* [Task requirements]:
According to the text on tidypredict, what does the package create instead of translating directly to a SQL statement?

* [Document extract]:
>>>

Instead of translating directly to a SQL statement, `tidypredict` creates an R formula. That formula can then be used inside `dplyr`. The overall workflow would be as illustrated in the image above, and described here:

1. Fit the model using a base R model, or one from the packages listed in [Supported Models](#supported-models)
1. `tidypredict` reads model, and creates a list object with the necessary components to run predictions
1. `tidypredict` builds an R formula based on the list object
1. `dplyr` evaluates the formula created by `tidypredict`
1. `dplyr` translates the formula into a SQL statement, or any other interfaces.
1. The database executes the SQL statement(s) created by `dplyr`

### Parsed model spec

`tidypredict` writes and reads a spec based on a model. Instead of simply writing the R formula directly, splitting the spec from the formula adds the following capabilities:

1. No more saving models as `.rds` - Specifically for cases when the model needs to be used for predictions in a Shiny app.

<<<

* [Recorded data]:
>>>

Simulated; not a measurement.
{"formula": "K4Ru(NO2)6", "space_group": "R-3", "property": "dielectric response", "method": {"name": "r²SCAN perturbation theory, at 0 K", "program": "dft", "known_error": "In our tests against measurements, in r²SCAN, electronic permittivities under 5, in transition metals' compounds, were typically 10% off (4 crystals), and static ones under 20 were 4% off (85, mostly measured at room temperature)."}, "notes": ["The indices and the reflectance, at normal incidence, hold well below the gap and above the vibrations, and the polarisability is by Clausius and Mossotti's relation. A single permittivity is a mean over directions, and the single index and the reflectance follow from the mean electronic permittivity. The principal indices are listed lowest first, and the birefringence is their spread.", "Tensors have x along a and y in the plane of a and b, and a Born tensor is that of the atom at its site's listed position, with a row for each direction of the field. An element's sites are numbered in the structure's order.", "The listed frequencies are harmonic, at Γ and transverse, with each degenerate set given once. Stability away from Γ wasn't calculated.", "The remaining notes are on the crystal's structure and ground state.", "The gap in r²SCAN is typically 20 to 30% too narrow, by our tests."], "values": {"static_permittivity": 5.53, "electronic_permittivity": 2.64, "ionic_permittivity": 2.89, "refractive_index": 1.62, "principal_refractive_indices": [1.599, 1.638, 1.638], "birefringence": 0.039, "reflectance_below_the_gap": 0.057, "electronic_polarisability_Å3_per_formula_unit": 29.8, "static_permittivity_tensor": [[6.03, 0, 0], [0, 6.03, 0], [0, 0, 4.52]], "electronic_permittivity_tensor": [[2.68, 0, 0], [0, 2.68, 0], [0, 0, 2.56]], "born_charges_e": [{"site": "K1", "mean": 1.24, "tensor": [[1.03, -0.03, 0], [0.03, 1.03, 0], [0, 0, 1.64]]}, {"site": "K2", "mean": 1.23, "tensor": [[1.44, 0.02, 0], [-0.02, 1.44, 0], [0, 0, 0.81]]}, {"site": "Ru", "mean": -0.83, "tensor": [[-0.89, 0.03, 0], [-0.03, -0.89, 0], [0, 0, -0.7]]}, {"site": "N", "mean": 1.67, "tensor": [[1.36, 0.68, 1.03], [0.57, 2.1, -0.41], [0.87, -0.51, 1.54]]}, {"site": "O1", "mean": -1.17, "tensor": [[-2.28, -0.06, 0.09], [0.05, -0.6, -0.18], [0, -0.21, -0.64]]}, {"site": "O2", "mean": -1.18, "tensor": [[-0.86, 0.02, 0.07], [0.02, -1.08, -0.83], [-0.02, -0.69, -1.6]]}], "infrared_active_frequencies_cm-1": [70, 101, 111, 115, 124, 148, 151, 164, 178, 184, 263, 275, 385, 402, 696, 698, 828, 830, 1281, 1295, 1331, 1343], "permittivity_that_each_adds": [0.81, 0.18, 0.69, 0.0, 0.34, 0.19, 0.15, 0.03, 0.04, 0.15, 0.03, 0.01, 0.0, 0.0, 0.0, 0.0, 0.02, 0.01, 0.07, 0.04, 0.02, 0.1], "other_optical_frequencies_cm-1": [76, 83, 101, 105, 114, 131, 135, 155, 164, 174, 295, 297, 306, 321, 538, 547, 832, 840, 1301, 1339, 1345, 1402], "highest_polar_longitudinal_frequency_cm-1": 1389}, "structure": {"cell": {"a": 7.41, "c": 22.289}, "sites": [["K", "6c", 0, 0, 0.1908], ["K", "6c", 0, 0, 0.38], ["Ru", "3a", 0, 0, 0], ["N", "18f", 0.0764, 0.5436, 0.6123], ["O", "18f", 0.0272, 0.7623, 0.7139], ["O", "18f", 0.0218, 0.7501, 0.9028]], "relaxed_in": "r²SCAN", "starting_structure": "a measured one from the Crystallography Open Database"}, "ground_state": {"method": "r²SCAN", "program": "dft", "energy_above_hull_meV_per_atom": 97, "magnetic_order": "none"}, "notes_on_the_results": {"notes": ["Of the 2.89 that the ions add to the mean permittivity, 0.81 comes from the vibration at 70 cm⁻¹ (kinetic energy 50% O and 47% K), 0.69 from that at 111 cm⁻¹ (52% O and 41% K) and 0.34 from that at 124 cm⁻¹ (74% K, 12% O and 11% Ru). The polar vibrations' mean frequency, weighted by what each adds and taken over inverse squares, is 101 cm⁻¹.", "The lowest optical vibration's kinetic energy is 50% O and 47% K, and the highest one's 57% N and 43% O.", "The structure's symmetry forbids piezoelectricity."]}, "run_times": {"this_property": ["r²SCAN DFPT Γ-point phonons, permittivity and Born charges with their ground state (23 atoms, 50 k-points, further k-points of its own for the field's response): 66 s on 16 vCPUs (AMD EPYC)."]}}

<<<

* [Reply]:
An R formula.